How to allow sklearn K Nearest Neighbors to take custom distance metric?

makansij picture makansij · Dec 22, 2015 · Viewed 7.4k times · Source

I have a custom distance metric that I need to use for KNN, K Nearest Neighbors.

I tried following this, but I cannot get it to work for some reason.

I would assume that the distance metric is supposed to take two vectors/arrays of the same length, as I have written below:

import sklearn 
from sklearn.neighbors import NearestNeighbors
import numpy as np
import pandas as pd

def d(a,b,L):
    # Inputs: a and b are rows from a data matrix   
    return a+b+2+L

knn=NearestNeighbors(n_neighbors=1,
                 algorithm='auto',
                 metric='pyfunc',
                 func=lambda a,b: d(a,b,L)
                 )


X=pd.DataFrame({'b':[0,3,2],'c':[1.0,4.3,2.2]})
knn.fit(X)

However, when I call: knn.kneighbors(), it doesn't seem to like the custom function. Here is the bottom of the error stack:

ValueError: Unknown metric pyfunc. Valid metrics are ['euclidean', 'l2', 'l1', 'manhattan', 'cityblock', 'braycurtis', 'canberra', 'chebyshev', 'correlation', 'cosine', 'dice', 'hamming', 'jaccard', 'kulsinski', 'mahalanobis', 'matching', 'minkowski', 'rogerstanimoto', 'russellrao', 'seuclidean', 'sokalmichener', 'sokalsneath', 'sqeuclidean', 'yule', 'wminkowski'], or 'precomputed', or a callable

However, I see the exact same in the question I cited. Any ideas on how to make this work on sklearn version 0.14? I'm not aware of any differences in the versions.

Thanks.

Answer

user707650 picture user707650 · Dec 22, 2015

The documentation is actually pretty clear on the use of the metric argument:

metric : string or callable, default ‘minkowski’

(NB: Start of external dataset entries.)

First-principles data

Rb2CdGe [Cmcm], tin on the germanium site (Sn_{Ge}), 1 in 8 | r2SCAN | lattice constant a: 11.06 Å | lattice constant b: 8.408 Å | lattice parameter c: 6.529 Å | mean dopant-site bond length (CN = 2): 2.759 Å | change in cell volume per atom: 1.621 %
WTiO4 [Pmc2_1], (110) surface plane, 7.2 Å film | r2SCAN | ionization potential (IP): 4.70 eV
LaCo2Zn5, (010)-oriented slab, about 7 Å thick (on the ordered crystal's own axes), with Ag for the outermost Zn | TM | vacuum work function: 4.10 eV
W2MoN3 [P-6m2], (11-20) surface plane, 8.5 Å film | PBEsol | mean density of states in a window of roughly ±0.2 eV centred on EF: 0.531 states/eV per atom
LaPtI [P-3m1], sheet, 1 layer | rVV10 | CBM depth below vacuum: 4.13 eV
L12 uranium trialuminide, (111) surface plane, 12.2 Å film | LDA (VWN) (remark: not the ground state; doubtful) | mean density of states in a window of roughly ±0.2 eV centred on EF: 1.914 states/eV per atom | spin polarisation near the Fermi level: 48.80 %
ferric orthophosphate [C222_1], cobalt on the iron site (Co_{Fe}), 1 in 4 | HSE06 (remark: not the ground state) | lattice constant a: 7.405 Å | lattice constant b: 7.435 Å | lattice parameter c: 7.183 Å | mean dopant-site bond length (CN = 4): 1.835 Å | change in cell volume per atom: -2.572 %
Rb2ThSnS4 [P2/m], neutral sulfur vacancy (V_{S}) (next to 1 Sn and 2 Th), 32-atom cell | r2SCAN (remark: doubtful) | theoretical maximum bandgap in the neighbourhood of the Fermi energy: 0.855 eV
FrAuCl3 [I4/mmm], nickel on the gold site (Ni_{Au}) (4-fold site), 1 in 8 | HSEsol | theoretical maximum bandgap in the neighbourhood of the Fermi energy: 0.580 eV | theoretical highest occupied to lowest unoccupied eigenvalue gap: 0.580 eV | total spin magnetic moment of the cell: 1 Bohr magnetons | max. atomic spin moment ms: 1.193 Bohr magnetons
Bi2S2Se [R-3m] | r2SCAN+D4 | harmonic mean of the directional hole effective masses: 0.853 mₑ
Ra2PbTeO6 [Fm-3m], aluminum on the lead site (Al_{Pb}), 1 in 4 | mBEEF (remark: doubtful) | substitution energy E_sub: -0.68 eV
BaPt4Si4 [I4/m], (100) surface plane, 4.2 Å film | PBEsol | surface energy per unit area: 1.27 J m-2
MgAgInS3 [Cm] | r2SCAN | bulk elastic modulus: 59 GPa
Zr6PtIn [Pm-3], neutral platinum vacancy (V_{Pt}), 32-atom cell | r2SCAN+SOC | mean density of states in a window of roughly ±0.4 eV centred on EF: 1.009 states/eV per atom
CrSnO4 [I-4m2] | BEEF-vdW | theoretical bandgap: 0.00 eV
Cd2Hg2SSe3 [Pm], bromine on the sulfur site (Br_{S}), 1 in 4 | PET-OMAD-S (machine-learned potential) | substitution energy E_sub: -0.24 eV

metric to use for distance computation. Any metric from scikit-learn or scipy.spatial.distance can be used.

If metric is a callable function, it is called on each pair of instances (rows) and the resulting value recorded. The callable should take two arrays as input and return one value indicating the distance between them. This works for Scipy’s metrics, but is less efficient than passing the metric name as a string.

Thus (as also per the error message), metric should be a callable, not a string. And it should accept two arguments (arrays), and return one. Which is your lambda function.

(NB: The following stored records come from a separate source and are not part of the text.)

DFT results

Formula; Space group; Functional; Result
NH4F·NH3; Pca21, #29; r²SCAN+rVV10; "elastic constant (C11) 31.8 GPa; elastic constant (C12) 19.6 GPa; elastic constant (C13) 21.4 GPa; elastic constant (C22) 27.8 GPa; elastic constant (C23) 19.3 GPa; elastic constant (C33) 32.8 GPa"
ordered NbTe0.5Se1.5; P3m1, #156; r²SCAN+rVV10; "elastic constant (C11) 137 GPa; elastic constant (C12) 45.6 GPa; elastic constant (C13) 12.1 GPa; elastic constant (C33) 40.2 GPa; elastic constant (C44) 11.6 GPa; elastic constant (C14) -0.9 GPa"
AsP3; Cm, #8; r²SCAN+rVV10; "elastic constant (C11) 49.0 GPa; elastic constant (C12) 8.2 GPa; elastic constant (C13) 0.4 GPa; elastic constant (C22) 182 GPa; elastic constant (C23) 41.4 GPa; elastic constant (C33) 54.9 GPa"
SrCuSbSe3; P21/m, #11; r²SCAN+rVV10; "elastic constant (C11) 65.5 GPa; elastic constant (C12) 35.2 GPa; elastic constant (C13) 35.1 GPa; elastic constant (C22) 106 GPa; elastic constant (C23) 24.0 GPa; elastic constant (C33) 85.0 GPa"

Thus, your code can be simplified to:

import sklearn
from sklearn.neighbors import NearestNeighbors
import numpy as np
import pandas as pd

def d(a,b,L):
    return a+b+2+L

knn=NearestNeighbors(n_neighbors=1,
                 algorithm='auto',
                 metric=lambda a,b: d(a,b,L)
                 )
X=pd.DataFrame({'b':[0,3,2],'c':[1.0,4.3,2.2]})
knn.fit(X)